Task objective: Nothing in the listing may be skipped; transcribe all of it as written.

Raw data:
━━━━━━━━
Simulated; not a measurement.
{"formula": "FrSb2S4", "space_group": "P-1", "property": "Mössbauer parameters", "of": {"nucleus": "121Sb"}, "method": {"name": "r²SCAN+rVV10", "program": "dft", "known_error": "In our tests its isomer shifts missed 16 measured ones by 0.5 mm/s on average, and its quadrupole couplings missed 83 measured ones of various elements, three of them Sb's, by 10% in the median."}, "notes": ["The parameters are for atoms at rest. Velocities are for the γ ray of 37.13 keV. The coupling is eQVzz, for the ground level's tabulated quadrupole moment Q of −543 mb (Stone, IAEA, INDC(NDS)-0833, 2021). A site's number counts its element's sites in the structure's order.", "The isomer shift is against InSb, from the density at the nucleus by a straight line that is fitted to the measured shifts of 16 sites. In our tests that line put InSb itself at +0.47 mm/s, and not at zero. How well it ranks similar crystals hasn't been tested.", "Spin–orbit coupling is left out, which can move the gradients at and beside Sb. In our tests it moved some heavy elements' by next to nothing, and Bi's in Bi₂Se₃ by over half.", "The remaining notes are on the crystal's structure and ground state.", "Nearly all the compounds of Fr from which the hull is built are copies of like elements' compounds, so a missing competing phase is likelier than usual.", "The gap in r²SCAN+rVV10 is typically 20 to 30% too narrow, by our tests."], "structure": {"cell": {"a": 6.469, "b": 6.76, "c": 9.688, "alpha": 80.33, "beta": 88.97, "gamma": 75.28}, "sites": [["Fr", "2i", 0.1772, 0.1643, 0.0684], ["Sb", "2i", 0.1602, 0.1839, 0.5457], ["Sb", "2i", 0.4149, 0.5941, 0.6759], ["S", "2i", 0.0875, 0.475, 0.7129], ["S", "2i", 0.2041, 0.8411, 0.4108], ["S", "2i", 0.3119, 0.9265, 0.7618], ["S", "2i", 0.4131, 0.5767, 0.0761]], "relaxed_in": "r²SCAN+rVV10", "starting_structure": "a guess, made by putting other elements into another crystal's structure, with its cell estimated from like compounds, by learned potentials and a fit to DFT's volumes"}, "values": {"sites": {"Sb1": {"isomer_shift_mm_per_s": -4.97, "quadrupole_coupling_mm_per_s": 11.13, "Vzz_1e21_V_per_m2": -25.4, "asymmetry": 0.21, "Vzz_axis": "at 27° to its shortest bond (to S)"}, "Sb2": {"isomer_shift_mm_per_s": -4.43, "quadrupole_coupling_mm_per_s": 10.44, "Vzz_1e21_V_per_m2": -23.8, "asymmetry": 0.58, "Vzz_axis": "at 46° to its shortest bond (to S)"}}, "mean_isomer_shift_mm_per_s": -4.7}, "ground_state": {"method": "r²SCAN+rVV10", "program": "dft", "energy_above_hull_meV_per_atom": 0, "magnetic_order": "none"}, "notes_on_the_results": {"notes": ["By Löwdin's projections, Sb1's valence shell holds 1.82 s and 2.43 p electrons, of which the p orbital along the axis of Vzz holds 0.94 electrons, and the two across it 0.74 each on average; Sb2's valence shell holds 1.80 s and 2.48 p electrons, of which the p orbital along the axis of Vzz holds 0.99 electrons, and the two across it 0.75 each on average. These counts move charge from anions to cations, so they compare only between sites with like neighbours, and to about 0.03 electron. In our tests such counts followed large changes of a gradient, but not always those of about 10%. In a few test crystals an s electron was worth about −19 mm/s of shift, and a p electron +1."]}, "run_times": {"this_property": ["r²SCAN+rVV10 single point with electric field gradients (14 atoms, 100 k-points): 22 s on 16 vCPUs (Intel Xeon).", "r²SCAN+rVV10 single point (14 atoms, 100 k-points): 31 s on 16 vCPUs (Intel Xeon).", "Together these used 14 vCPU-minutes."]}}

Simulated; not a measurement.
{"formula": "Mg5ZnGa6", "space_group": "Immm", "property": "orbital make-up of the electronic states", "method": {"name": "r²SCAN, with Löwdin's projections of the states", "program": "our DFT code", "known_error": "In our tests on 61 crystals, our DFT code and VASP agreed within 0.05 eV on a centre and 1 point on a share nine times in ten, but another choice of orbitals often changes a share by 10 to 60% of itself, and typically moves a centre by 0.1 eV, or by 0.3 for an early metal's d and 0.7 for a metal's p."}, "notes": ["Our DFT code projects the states on free atoms' orbitals, made orthogonal by Löwdin's method, and our own script averages over energy, so counts and shares are approximate.", "A shell's centre is the mean energy of the middle 80% of its filled states, over all its element's atoms, and its marks are the means around their 10% and 90% points. Its count includes its share of the bonds, so a formally empty shell has one too.", "In our tests against measurement (in arXiv:1505.05245 and arXiv:2007.11150), r²SCAN put the d states of Zn and Cd 1.6 to 3.2 eV too high.", "Energies are from the Fermi level, and states are counted down to −17 eV. A shell may have gaps between its marks, so its centre is a mean and needn't be a level. Weight in a distant band can pull a mark far out, and the centre too.", "Densities of states are of both spins, and are converged to about 5%, except beside narrow peaks and in dips. Those at the Fermi level are averaged over about 0.1 eV, so beside a steep edge they take in its tail.", "The rest of the states lies in shells that aren't named, such as most elements' outer s, or in no orbital, as between the atoms. Most metals' empty p shells aren't projected on, so their neighbours' counts and shares take in part of that weight."], "structure": {"cell": {"a": 4.196, "b": 8.131, "c": 12.641}, "sites": [["Mg", "2a", 0, 0, 0], ["Mg", "4i", 0, 0, 0.3439], ["Mg", "4j", 0.5, 0, 0.1696], ["Zn", "2d", 0.5, 0, 0.5], ["Ga", "4h", 0, 0.2522, 0.5], ["Ga", "8l", 0, 0.2498, 0.1659]], "relaxed_in": "r²SCAN", "starting_structure": "a calculated one from the Alexandria database"}, "values": {"filled_shells": {"Zn 3d": {"electrons_per_atom": 10.0, "centre_eV": -7.71, "lower_mark_eV": -7.9, "upper_mark_eV": -7.4}, "Ga 4s": {"electrons_per_atom": 1.5, "centre_eV": -6.04, "lower_mark_eV": -9.3, "upper_mark_eV": -1.6}, "Ga 4p": {"electrons_per_atom": 2.7, "centre_eV": -3.3, "lower_mark_eV": -7.6, "upper_mark_eV": -0.7}}, "states_at_the_fermi_level_per_eV_per_atom": 0.32, "mean_states_per_eV_per_atom_in_ranges_from_the_fermi_level": {"−1.5 to 0 eV": 0.33, "−0.3 to 0 eV": 0.31, "0 to 0.3 eV": 0.32, "0 to 1.5 eV": 0.34}, "shares_at_the_fermi_level_percent": {"Ga 4p": 63, "Ga 4s": 14, "the rest": 23}, "states_at_the_fermi_level_per_eV_per_atom_of_its_element": {"Zn 3d": 0.011, "Ga 4s": 0.092, "Ga 4p": 0.41}}, "ground_state": {"method": "r²SCAN", "program": "our DFT code", "energy_above_hull_meV_per_atom": 70, "magnetic_order": "none"}, "notes_on_the_results": {"notes": ["Within 1.5 eV of the Fermi level the density of states, per eV and atom and averaged over about 0.1 eV, is highest (0.35) at −0.80 eV. Within 1.5 eV of the Fermi level it is lowest (0.30) at −0.30 eV."]}, "run_times": {"this_property": ["Our DFT code, r²SCAN single point with density of states (12 atoms, 10×10×10 k-mesh, 18×18×18 k-mesh for the density of states): 2.7 min on 16 vCPUs (Intel Xeon)."]}}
━━━━━━━━
Expected answer:
Simulated; not a measurement.
{"formula": "FrSb2S4", "space_group": "P-1", "property": "Mössbauer parameters", "of": {"nucleus": "121Sb"}, "method": {"name": "r²SCAN+rVV10", "program": "dft", "known_error": "In our tests its isomer shifts missed 16 measured ones by 0.5 mm/s on average, and its quadrupole couplings missed 83 measured ones of various elements, three of them Sb's, by 10% in the median."}, "notes": ["The parameters are for atoms at rest. Velocities are for the γ ray of 37.13 keV. The coupling is eQVzz, for the ground level's tabulated quadrupole moment Q of −543 mb (Stone, IAEA, INDC(NDS)-0833, 2021). A site's number counts its element's sites in the structure's order.", "The isomer shift is against InSb, from the density at the nucleus by a straight line that is fitted to the measured shifts of 16 sites. In our tests that line put InSb itself at +0.47 mm/s, and not at zero. How well it ranks similar crystals hasn't been tested.", "Spin–orbit coupling is left out, which can move the gradients at and beside Sb. In our tests it moved some heavy elements' by next to nothing, and Bi's in Bi₂Se₃ by over half.", "The remaining notes are on the crystal's structure and ground state.", "Nearly all the compounds of Fr from which the hull is built are copies of like elements' compounds, so a missing competing phase is likelier than usual.", "The gap in r²SCAN+rVV10 is typically 20 to 30% too narrow, by our tests."], "structure": {"cell": {"a": 6.469, "b": 6.76, "c": 9.688, "alpha": 80.33, "beta": 88.97, "gamma": 75.28}, "sites": [["Fr", "2i", 0.1772, 0.1643, 0.0684], ["Sb", "2i", 0.1602, 0.1839, 0.5457], ["Sb", "2i", 0.4149, 0.5941, 0.6759], ["S", "2i", 0.0875, 0.475, 0.7129], ["S", "2i", 0.2041, 0.8411, 0.4108], ["S", "2i", 0.3119, 0.9265, 0.7618], ["S", "2i", 0.4131, 0.5767, 0.0761]], "relaxed_in": "r²SCAN+rVV10", "starting_structure": "a guess, made by putting other elements into another crystal's structure, with its cell estimated from like compounds, by learned potentials and a fit to DFT's volumes"}, "values": {"sites": {"Sb1": {"isomer_shift_mm_per_s": -4.97, "quadrupole_coupling_mm_per_s": 11.13, "Vzz_1e21_V_per_m2": -25.4, "asymmetry": 0.21, "Vzz_axis": "at 27° to its shortest bond (to S)"}, "Sb2": {"isomer_shift_mm_per_s": -4.43, "quadrupole_coupling_mm_per_s": 10.44, "Vzz_1e21_V_per_m2": -23.8, "asymmetry": 0.58, "Vzz_axis": "at 46° to its shortest bond (to S)"}}, "mean_isomer_shift_mm_per_s": -4.7}, "ground_state": {"method": "r²SCAN+rVV10", "program": "dft", "energy_above_hull_meV_per_atom": 0, "magnetic_order": "none"}, "notes_on_the_results": {"notes": ["By Löwdin's projections, Sb1's valence shell holds 1.82 s and 2.43 p electrons, of which the p orbital along the axis of Vzz holds 0.94 electrons, and the two across it 0.74 each on average; Sb2's valence shell holds 1.80 s and 2.48 p electrons, of which the p orbital along the axis of Vzz holds 0.99 electrons, and the two across it 0.75 each on average. These counts move charge from anions to cations, so they compare only between sites with like neighbours, and to about 0.03 electron. In our tests such counts followed large changes of a gradient, but not always those of about 10%. In a few test crystals an s electron was worth about −19 mm/s of shift, and a p electron +1."]}, "run_times": {"this_property": ["r²SCAN+rVV10 single point with electric field gradients (14 atoms, 100 k-points): 22 s on 16 vCPUs (Intel Xeon).", "r²SCAN+rVV10 single point (14 atoms, 100 k-points): 31 s on 16 vCPUs (Intel Xeon).", "Together these used 14 vCPU-minutes."]}}

Simulated; not a measurement.
{"formula": "Mg5ZnGa6", "space_group": "Immm", "property": "orbital make-up of the electronic states", "method": {"name": "r²SCAN, with Löwdin's projections of the states", "program": "our DFT code", "known_error": "In our tests on 61 crystals, our DFT code and VASP agreed within 0.05 eV on a centre and 1 point on a share nine times in ten, but another choice of orbitals often changes a share by 10 to 60% of itself, and typically moves a centre by 0.1 eV, or by 0.3 for an early metal's d and 0.7 for a metal's p."}, "notes": ["Our DFT code projects the states on free atoms' orbitals, made orthogonal by Löwdin's method, and our own script averages over energy, so counts and shares are approximate.", "A shell's centre is the mean energy of the middle 80% of its filled states, over all its element's atoms, and its marks are the means around their 10% and 90% points. Its count includes its share of the bonds, so a formally empty shell has one too.", "In our tests against measurement (in arXiv:1505.05245 and arXiv:2007.11150), r²SCAN put the d states of Zn and Cd 1.6 to 3.2 eV too high.", "Energies are from the Fermi level, and states are counted down to −17 eV. A shell may have gaps between its marks, so its centre is a mean and needn't be a level. Weight in a distant band can pull a mark far out, and the centre too.", "Densities of states are of both spins, and are converged to about 5%, except beside narrow peaks and in dips. Those at the Fermi level are averaged over about 0.1 eV, so beside a steep edge they take in its tail.", "The rest of the states lies in shells that aren't named, such as most elements' outer s, or in no orbital, as between the atoms. Most metals' empty p shells aren't projected on, so their neighbours' counts and shares take in part of that weight."], "structure": {"cell": {"a": 4.196, "b": 8.131, "c": 12.641}, "sites": [["Mg", "2a", 0, 0, 0], ["Mg", "4i", 0, 0, 0.3439], ["Mg", "4j", 0.5, 0, 0.1696], ["Zn", "2d", 0.5, 0, 0.5], ["Ga", "4h", 0, 0.2522, 0.5], ["Ga", "8l", 0, 0.2498, 0.1659]], "relaxed_in": "r²SCAN", "starting_structure": "a calculated one from the Alexandria database"}, "values": {"filled_shells": {"Zn 3d": {"electrons_per_atom": 10.0, "centre_eV": -7.71, "lower_mark_eV": -7.9, "upper_mark_eV": -7.4}, "Ga 4s": {"electrons_per_atom": 1.5, "centre_eV": -6.04, "lower_mark_eV": -9.3, "upper_mark_eV": -1.6}, "Ga 4p": {"electrons_per_atom": 2.7, "centre_eV": -3.3, "lower_mark_eV": -7.6, "upper_mark_eV": -0.7}}, "states_at_the_fermi_level_per_eV_per_atom": 0.32, "mean_states_per_eV_per_atom_in_ranges_from_the_fermi_level": {"−1.5 to 0 eV": 0.33, "−0.3 to 0 eV": 0.31, "0 to 0.3 eV": 0.32, "0 to 1.5 eV": 0.34}, "shares_at_the_fermi_level_percent": {"Ga 4p": 63, "Ga 4s": 14, "the rest": 23}, "states_at_the_fermi_level_per_eV_per_atom_of_its_element": {"Zn 3d": 0.011, "Ga 4s": 0.092, "Ga 4p": 0.41}}, "ground_state": {"method": "r²SCAN", "program": "our DFT code", "energy_above_hull_meV_per_atom": 70, "magnetic_order": "none"}, "notes_on_the_results": {"notes": ["Within 1.5 eV of the Fermi level the density of states, per eV and atom and averaged over about 0.1 eV, is highest (0.35) at −0.80 eV. Within 1.5 eV of the Fermi level it is lowest (0.30) at −0.30 eV."]}, "run_times": {"this_property": ["Our DFT code, r²SCAN single point with density of states (12 atoms, 10×10×10 k-mesh, 18×18×18 k-mesh for the density of states): 2.7 min on 16 vCPUs (Intel Xeon)."]}}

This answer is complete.